The San Diego Union Tribune ran an article this morning about states setting legal limits for THC for marijuana in DUI cases. It discussed how Colorado is trying to legislate a per se level for THC–meaning if you drive with a certain number of nanograms of THC from marijuana in your body, then you’re guilty of a drug DUI. Obviously it’s hotly contested, as it has been and will continue to be in California.

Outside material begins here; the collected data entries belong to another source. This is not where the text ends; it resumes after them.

- cadmium germanium nitride (CdGeN2) (R3m, rhombohedral), +2% biaxial strain in the (0001) plane: DFT (PBE) out-of-plane strain normal to (0001) -1.142 %
- wurtzite zinc selenide: GW (G₀W₀@PBE) theoretical lowest direct band-gap energy E_dir 2.142 eV [expt.: band gap = 2.8 eV (wurtzite, 0 K, direct)]
- Ge3Si11 (Imm2), at 1.5 GPa: DFT (PBE) mh* (harmonic average over directions) 0.195 mₑ
- GeSiO4 (P321, trigonal): DFT (r2SCAN) me* 0.57 mₑ
- CsKBr2 (R-3m, rhombohedral), at 2 GPa: DFT (PBEsol) mean atomic volume 36 Å³ per atom
- wurtzite aluminum antimonide (P63mc, hexagonal), +0.5% biaxial strain in the (11-20) plane: DFT (PBEsol) lattice constant a 4.361 Å, c-axis lattice parameter 7.196 Å, ρ 4.184 g/cc, ⟨dNN⟩ 2.671 Å, distance from antimony to the closest atom in its first coordination shell 2.671 Å, maximum first-shell Sb–neighbour separation r_max 2.687 Å [expt.: unstrained AlSb (cubic, F-43m): density = 4.26 g/cm³ (298 K)]
- LaSnAlTiO6 (F-43m, cubic): DFT (PBE) me* 1.50 mₑ
- C14 YOs2 (P63/mmc), -3% biaxial strain in the (0001) plane: DFT (PBEsol) mean atomic volume 17 Å³ per atom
| Formula | System | Functional | Remark | ΔE$_B$(O 1s, initial state) with respect to the pristine-film O average [eV] | O 1s binding energy shift in the initial-state approximation, relative to the same atom without the defect [eV] |
|---|---|---|---|---|---|
| amorphous In-Ga-Zn oxide (In:Ga:Zn = 2:1:3) | O atom (bonded to 2 In and 1 Zn; 2.83 Å from the defect) at an O vacancy holding one H (charge +1; as H on metal; the missing O was bonded to 2 In and 1 Zn; nearest metals Zn at 1.8 Å, In at 2.0 Å, In at 2.3 Å, In at 3.3 Å and Zn at 3.5 Å) | DFT-r2SCAN | not checked against measurements; a learned potential made the glass; without the cell's charged background, about 0.2 eV higher per unit of positive charge; with the core hole its sign may differ | -0.21 | 0.13 |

DFT results

crystal, symmetry, functional, result
In11Sn, "P6/mmm, No. 191", r²SCAN, mean atoms-in-molecules (AIM) basin volume for In 26.3 Å^3; mean atoms-in-molecules (AIM) basin volume for Sn 29.6 Å^3
Mg3Al7Si4O22, Amm2, r²SCAN, mean atoms-in-molecules (AIM) basin volume for Mg 4.8 Å^3; mean atoms-in-molecules (AIM) basin volume for Al 3.3 Å^3; mean atoms-in-molecules (AIM) basin volume for Si 2.8 Å^3; mean atoms-in-molecules (AIM) basin volume for O 14.7 Å^3
YNi4Ga, Cmmm, r²SCAN, mean atoms-in-molecules (AIM) basin volume for Y 14.4 Å^3; mean atoms-in-molecules (AIM) basin volume for Ni 13.6 Å^3; mean atoms-in-molecules (AIM) basin volume for Ga 14.0 Å^3
Sr3Zn8, "Immm, No. 71", r²SCAN, mean atoms-in-molecules (AIM) basin volume for Sr 20.4 Å^3; mean atoms-in-molecules (AIM) basin volume for Zn 23.8 Å^3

{"compound": "CsSrI3", "space_group": "Cmcm", "system": "ion: I, by: vacancy, directions: 1", "method": "r²SCAN (on a learned potential's structures, which DFT didn't relax again where its forces were small, with any size correction from that potential's own relaxations)", "I vacancy migration barrier along the lowest-energy path [eV]": 0.43}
crystal & symmetry & theory & heat of formation [eV per atom] \\
\hline
Al$_{2}$ScLaO$_{6}$ & I$\bar{4}$2m & DFT (r2SCAN) & -3.54 \\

formula	symmetry	functional	shear modulus [GPa]	Young's modulus [GPa]	experimental value
B3 Gd1 O6	R3	r2SCAN	105	265	-
TaW8Re4Si26 (tantalum tungsten rhenium silicide)	I4/m	r2SCAN	185	438	-
CoRh4Ge2 (cobalt rhodium germanide)	P4/mmm	r2SCAN	87	230	-
Mo3 O14 P4	P-1	r²SCAN+U	43	107	-
cubic LaCuO3	-	r²SCAN+U	111	278	-
Na3Mg2NbO6 (sodium magnesium niobium oxide)	C2/m	PBEsol	72	176	-
Li8MgNi intermetallic	P4mm	r2SCAN	10	25	-
BaSc2Se4 (barium scandium selenide)	Cmcm	r²SCAN+rVV10	34	85	-
Bi2Ni5Co4S8	C2/m	r²SCAN+rVV10	55	142	-
Al24 Ge4 O48 Sn1 Tc1	C2/m	r2SCAN	104	263	-
Si2C3H6	R-3c	r2SCAN	38	94	-
Sc2CoGe6 (scandium cobalt germanide)	Amm2	r2SCAN	57	142	-
Ba8Zn9Al2Si35	R3	r2SCAN	34	89	-
TaMo2Ga2B4 (tantalum molybdenum gallium boride)	Pmma	r2SCAN	157	389	-
Mg2Ir5BeB2 (magnesium iridium beryllium boride)	P4/mbm	r2SCAN	115	297	-
GaMoO3 (gallium molybdenum oxide)	R-3	r²SCAN+U	81	217	-
ScCu4In intermetallic	F-43m	LDA	73	187	-
cubic perovskite LiBaF3	-	r2SCAN	49	122	shear modulus 45.78 GPa (cubic, 293 K, Hill average of single-crystal elastic constants, ultrasonic pulse)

The scientific truth is setting a per se level for THC is very, very difficult. First, marijuana is a drug, much like a prescription drug. And some develop a tolerance to that drug, so they don’t manifest the impairment. Second, THC has both active and inactive ingredients. So if the blood work is reading THC, the next question is whether it’s reading the active or inactive ingredient. Are we really going to convict drivers on an inactive ingredient?
In Ohio, Nevada and Washington legalized marijuana, and for Ohio and Nevada, the legal limit is 2 nanograms of THC per millilter of blood. Nevada, 5 milligrams. About a dozen other states, including Illinois, Iowa, and Arizona, set a zero tolerance for THC.
California remains with no per se limit. For any drug DUI in California, the Prosecution must prove beyond a reasonable doubt that the drug can impair driving to an “appreciable degree” and that you were in fact impaired by that drug. The law lays it out in California Vehicle Code 312, and in the Jury Instruction CALCRIM 2110. The California Appellate Court also addressed this issue in the case People v. Brenner (2010) 185 Cal.App.4th 791. “A drug is a substance or combination of substances, other than alcohol, that could so affect the nervous system, brain, or muscles of a person that it would appreciably impair his or her ability to drive a vehicle/operate a vessel) as an ordinarily cautious person, in full possession of his or her faculties and using reasonable care, would (drive a vehicle/operate a vessel) under similar circumstances.” This is from Jury Instruction, CALCRIM 2100.